- The problem
One part of the entries below is wanted: the lines from the one containing "## L12 Au$_3$Pd" through the one containing "## A15 V$_3$Ge". Write those out exactly and nothing else.

Records contained in a dataset
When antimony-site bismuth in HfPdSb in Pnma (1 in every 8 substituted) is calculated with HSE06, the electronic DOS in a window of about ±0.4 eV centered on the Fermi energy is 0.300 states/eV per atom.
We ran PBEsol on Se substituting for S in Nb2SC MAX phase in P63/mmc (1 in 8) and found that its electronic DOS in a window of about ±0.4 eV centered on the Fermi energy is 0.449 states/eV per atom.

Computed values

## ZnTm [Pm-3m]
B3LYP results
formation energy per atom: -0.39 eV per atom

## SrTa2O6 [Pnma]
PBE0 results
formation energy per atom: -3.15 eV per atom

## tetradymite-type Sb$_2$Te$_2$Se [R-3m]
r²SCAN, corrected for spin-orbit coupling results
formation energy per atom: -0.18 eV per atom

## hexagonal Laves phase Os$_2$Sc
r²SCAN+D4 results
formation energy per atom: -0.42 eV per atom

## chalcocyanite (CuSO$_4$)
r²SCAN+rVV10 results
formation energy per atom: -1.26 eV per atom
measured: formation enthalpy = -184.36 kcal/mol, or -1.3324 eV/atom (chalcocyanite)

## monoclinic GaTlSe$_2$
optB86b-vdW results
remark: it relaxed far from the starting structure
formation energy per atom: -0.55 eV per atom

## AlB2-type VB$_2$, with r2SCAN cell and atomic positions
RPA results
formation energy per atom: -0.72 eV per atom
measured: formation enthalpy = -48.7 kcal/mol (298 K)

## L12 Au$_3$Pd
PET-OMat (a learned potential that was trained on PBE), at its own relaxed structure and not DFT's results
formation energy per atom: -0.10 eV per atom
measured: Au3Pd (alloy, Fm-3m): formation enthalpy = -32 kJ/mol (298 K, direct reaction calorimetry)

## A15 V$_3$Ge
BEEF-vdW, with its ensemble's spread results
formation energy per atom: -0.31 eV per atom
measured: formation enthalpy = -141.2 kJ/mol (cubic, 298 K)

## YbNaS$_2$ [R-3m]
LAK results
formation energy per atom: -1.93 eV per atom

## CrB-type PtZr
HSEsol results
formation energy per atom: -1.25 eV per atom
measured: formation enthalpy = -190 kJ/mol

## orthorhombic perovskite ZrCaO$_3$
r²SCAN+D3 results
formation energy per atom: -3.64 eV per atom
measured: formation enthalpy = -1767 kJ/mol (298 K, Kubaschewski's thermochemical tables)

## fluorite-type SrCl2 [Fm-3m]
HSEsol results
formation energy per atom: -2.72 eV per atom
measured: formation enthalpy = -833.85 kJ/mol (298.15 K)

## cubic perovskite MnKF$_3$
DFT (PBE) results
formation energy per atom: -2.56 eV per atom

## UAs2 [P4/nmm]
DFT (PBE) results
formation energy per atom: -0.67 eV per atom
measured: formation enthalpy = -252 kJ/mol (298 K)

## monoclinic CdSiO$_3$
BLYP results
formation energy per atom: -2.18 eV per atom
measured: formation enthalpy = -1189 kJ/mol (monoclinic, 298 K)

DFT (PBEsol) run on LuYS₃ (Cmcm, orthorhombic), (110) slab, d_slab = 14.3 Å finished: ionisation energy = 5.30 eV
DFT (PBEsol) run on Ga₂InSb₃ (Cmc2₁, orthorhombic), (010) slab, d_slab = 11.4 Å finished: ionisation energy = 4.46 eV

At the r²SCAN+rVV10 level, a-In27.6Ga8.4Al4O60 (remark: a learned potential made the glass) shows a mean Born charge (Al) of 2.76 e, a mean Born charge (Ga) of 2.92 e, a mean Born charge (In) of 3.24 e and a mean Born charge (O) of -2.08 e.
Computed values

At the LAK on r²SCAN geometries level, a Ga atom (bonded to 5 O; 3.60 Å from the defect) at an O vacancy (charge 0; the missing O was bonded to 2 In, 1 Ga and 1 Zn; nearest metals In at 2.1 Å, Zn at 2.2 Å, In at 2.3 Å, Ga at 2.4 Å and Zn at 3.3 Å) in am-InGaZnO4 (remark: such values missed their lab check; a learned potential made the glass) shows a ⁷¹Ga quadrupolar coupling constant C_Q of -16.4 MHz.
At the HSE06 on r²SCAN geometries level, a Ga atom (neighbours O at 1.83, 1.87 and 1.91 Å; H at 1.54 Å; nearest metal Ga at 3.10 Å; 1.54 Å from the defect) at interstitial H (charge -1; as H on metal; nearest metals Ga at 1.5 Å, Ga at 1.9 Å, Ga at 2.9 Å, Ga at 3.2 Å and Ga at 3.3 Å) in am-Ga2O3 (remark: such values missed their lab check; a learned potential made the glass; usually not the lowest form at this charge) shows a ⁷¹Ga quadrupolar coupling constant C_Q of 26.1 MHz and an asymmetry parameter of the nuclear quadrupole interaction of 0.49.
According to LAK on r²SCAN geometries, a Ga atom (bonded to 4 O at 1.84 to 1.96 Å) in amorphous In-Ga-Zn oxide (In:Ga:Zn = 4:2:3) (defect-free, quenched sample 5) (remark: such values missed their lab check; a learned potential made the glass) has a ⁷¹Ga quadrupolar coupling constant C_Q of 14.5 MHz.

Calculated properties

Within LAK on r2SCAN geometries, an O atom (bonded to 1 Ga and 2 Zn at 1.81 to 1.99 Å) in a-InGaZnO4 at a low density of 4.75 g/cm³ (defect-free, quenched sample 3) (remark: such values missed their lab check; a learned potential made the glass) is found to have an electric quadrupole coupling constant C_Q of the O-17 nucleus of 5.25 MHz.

- The completed task
## L12 Au$_3$Pd
PET-OMat (a learned potential that was trained on PBE), at its own relaxed structure and not DFT's results
formation energy per atom: -0.10 eV per atom
measured: Au3Pd (alloy, Fm-3m): formation enthalpy = -32 kJ/mol (298 K, direct reaction calorimetry)

## A15 V$_3$Ge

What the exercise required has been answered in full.